A sweetgum leaf forms a curtain partly obscuring my way along Piney Woods Church Road.
After 311 outings down Piney Woods Church Road this year, I will confess that, while each day ineluctably brings new wonders, some days are far more wondrous than others. There are days that I drag my feet, stop everywhere to look for something inviting to photograph, and still reach the far end of the road without a single photograph. Then, nearly desperate, I find something satisfying enough to be sufficient, and I hurry off home. There are other days, however, like today — days when everywhere I look there are new possibilities for the camera lens, new glimpses into nature’s riches just a short distance beyond my back door. Those are the days when I return home with 40, 60, 80 or more photographs, and I cannot choose between them all.
My late afternoon visit today was a magical autumn ramble. Everywhere I looked, the colors of the season blazed forth in all their glory.
Ready to greet me upon my arrival was this sassafras tree, on fire with shades of red, orange, and yellow.

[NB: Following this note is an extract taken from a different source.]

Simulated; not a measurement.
{"formula": "ZrRhSn", "space_group": "P-62c", "property": "dilute substitutional solute", "of": {"solute": "Si"}, "method": {"name": "r²SCAN supercell, relaxed in a fixed cell and corrected for its strain", "program": "dft", "known_error": "In pure non-magnetic metals, plain r²SCAN missed 22 measured heats of solution by 0.13 eV on average and up to 0.5, 32 changes of volume by 0.6 Å³ and up to 3.8, with transition metals' the worst, and 18 bindings with a vacancy by 0.07 eV and up to 0.2, and all three heats at saturation were 0.3 to 0.7 eV too high; no compound was checked."}, "notes": ["One atom of Si took the place of one of Sn or Rh or Zr in a supercell of 54 atoms that repeats every 10.4 Å, and the atoms were relaxed in the fixed cell. Each of four unlike sites was calculated.", "An element's sites are numbered in the order in which the structure lists them.", "The values leave out spin–orbit coupling."], "structure": {"cell": {"a": 7.352, "c": 7.299}, "sites": [["Zr", "6h", 0.0162, 0.4056, 0.25], ["Rh", "2b", 0, 0, 0.25], ["Rh", "4f", "1/3", "2/3", 0.5355], ["Sn", "6g", 0.7306, 0, 0]], "relaxed_in": "r²SCAN", "starting_structure": "a calculated one from the Materials Project"}, "values": {"replaces": "Sn", "heat_of_solution_from_its_element_eV": -1.12, "chemical_potential_of_the_replaced_atom_for_that_heat_from_its_element_eV": -0.77, "heat_of_solution_at_saturation_eV": 0.62, "change_of_volume_Å3_per_solute_atom": -7.7}, "ground_state": {"method": "r²SCAN", "program": "dft", "energy_above_hull_meV_per_atom": 0, "magnetic_order": "none"}, "notes_on_the_results": {"notes": ["Its heat of solution on Sn is −1.12 eV, counted from Si (space group Fd-3m), so dissolving it gives off heat. That is for the growth of the host that favours the solute most, with a chemical potential, counted from the element at 0 K, of −0.77 eV for Sn, in equilibrium with solid ZrRh from the Materials Project. The heat would be 0.73 eV on Rh2, 1.12 eV on Zr and 1.73 eV on Rh1, in the growth that favours each. So those differences needn't be site preferences. The Si prefers the site of Sn to that of Rh2 by 1.98 eV where the host is grown poorest in Sn, the site of Sn to that of Rh2 by 1.19 eV where it is poorest in Rh, and the site of Sn to that of Rh2 by 1.45 eV where it is poorest in Zr. At saturation the heat on Sn is 0.62 eV, with chemical potentials, counted from the elements at 0 K, of −0.96 eV for Si and 0.00 eV for Sn, in equilibrium with solid ZrRhSi (structure by analogy). That heat depends on how stable solid ZrRhSi really is, for which only a predicted structure was used. The higher the heat at saturation, the less dissolves.", "With the Si on Sn, relaxing moves the nearest atoms: 4 Rh by 0.11 to 0.29 Å inwards; 6 Zr by 0.06 Å inwards on average. The Si ends 0.12 Å off the site, and as nearest neighbours has 4 Rh at 2.50 to 2.55 Å and 6 Zr at 2.91 to 3.20 Å. By the cell's stress and the host's bulk modulus, each atom of Si would shrink the crystal by 7.7 Å³, or 41% of a mean atom's volume. For the fixed cell's strain, 0.02 eV has been taken off its energy there. This state has no moments, and no run started with one on the solute.", "On Rh2 the Si would change the volume by +0.7 Å³, and has 3 Sn at 2.77 Å, 6 Zr at 2.89 to 2.93 Å and 1 Rh at 3.30 Å. On Zr it would change the volume by +1.6 Å³, ends 0.97 Å off the site, and has 3 Rh at 2.32 to 2.40 Å and 2 Sn at 2.76 Å. On Rh1 it would change the volume by +4.4 Å³, and has 6 Sn at 2.79 Å and 3 Zr at 2.83 Å.", "No site between the atoms was calculated. Each cell was relaxed again after the Si had been pushed 0.3 Å off its place, so that no symmetry could hold it. That gained no more than 0.02 eV. A lower form may still have been missed. Zero-point motion and the entropy of vibrations are left out."]}, "run_times": {"this_property": ["Choice of a supercell: 2 s on 16 vCPUs (AMD EPYC).", "r²SCAN single point, 11 runs: from 67 s (54 atoms, 3×3×3 k-mesh, spin-polarised) to 5.1 min (54 atoms, 175 k-points) on 16 vCPUs (AMD EPYC), summing to 27 min.", "r²SCAN relaxation in a fixed cell, 12 runs (54 atoms, 3×3×3 k-mesh): from 43 s (4 steps) to 2.9 min (9 steps) on 16 vCPUs (AMD EPYC), summing to 22 min.", "Together these used 13 vCPU-hours.", "Its runs, timed or not, include those on the perfect crystal, but not any shared ones behind its elements' energies and its competing phases."]}}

Further down the road, a lone hickory still glowed with leaves of yellow-orange.
The late-day sun shone through strands of horsehair on a barbed wire fence along the roadway, beckoning me near.
Even a roadside grass long gone to seed seemed touched with glory.
Nearby, a backlit leaf of a white oak sapling nearly overwhelmed me with its brilliant colors.
Even a muscadine leaf — a subject of numerous photographs across the span of the year — was illuminated with such beauty that I simply had to take its picture yet again.
Perhaps the most amazing discovery of all was not a leaf, but an insect visitor. I was delighted to encounter this Buckeye (Junonia coenia) resting in the sunlight beside the road. For all the flowers that have bloomed over the past half-dozen months, this was the first Buckeye I have seen on my walk. And there was not a flower in sight!
Along Piney Woods Church Road, the dogwoods have lost their leaves, and their berries have ripened to a brilliant red. Autum truly bestows us endless gifts of brilliant color. The blossoms may be practically gone, but leaves and berries grace us with shades of purple, red, orange, and yellow….
It was another fairly warm and breezy sunny day, though weather forecasters predict an abrupt end to this halcyon Indian summer by the middle of next week. Meanwhile, I walked Piney Woods Church Road, finding delight in the passage of sunlight through the forest, and pausing to photograph a fallen star — a sweetgum leaf lying on the roadbed at Rico Road, where my daily pilgrimage begins and ends.
On the same small roadside sweetgum sapling there were leaves that were still quite green, others that had turned a deep, nearly purple, shade of burgandy, and leaves like this one, mostly red with edges of yellow-green. This is the one time in the year when I appreciate sweetgum, even though it is the weediest tree in the Georgia Piedmont (or rather, is tied with loblolly pine for that distinction). But right now, as it turns an array of colors, I am grateful to encounter it on my daily Piney Woods Church Road walk.
Early afternoon sunlight streams across the edge of a Redbud leaf along Piney Woods Church Road.
In the mid to late afternoon, I wandered past a magnificent young hickory, leaves a radiant yellow-orange. After visiting with a neighbor, I passed again, to catch the late-day sun setting the leaves aflame.
With a yellow leaf as background, a muscadine vine twists back upon itself, evoking the inevitable return of Spring and then in time Autumn again.
A white oak leaf, illuminated by afternoon sunlight along Piney Woods Church Road, displays its veins prominently in dark green.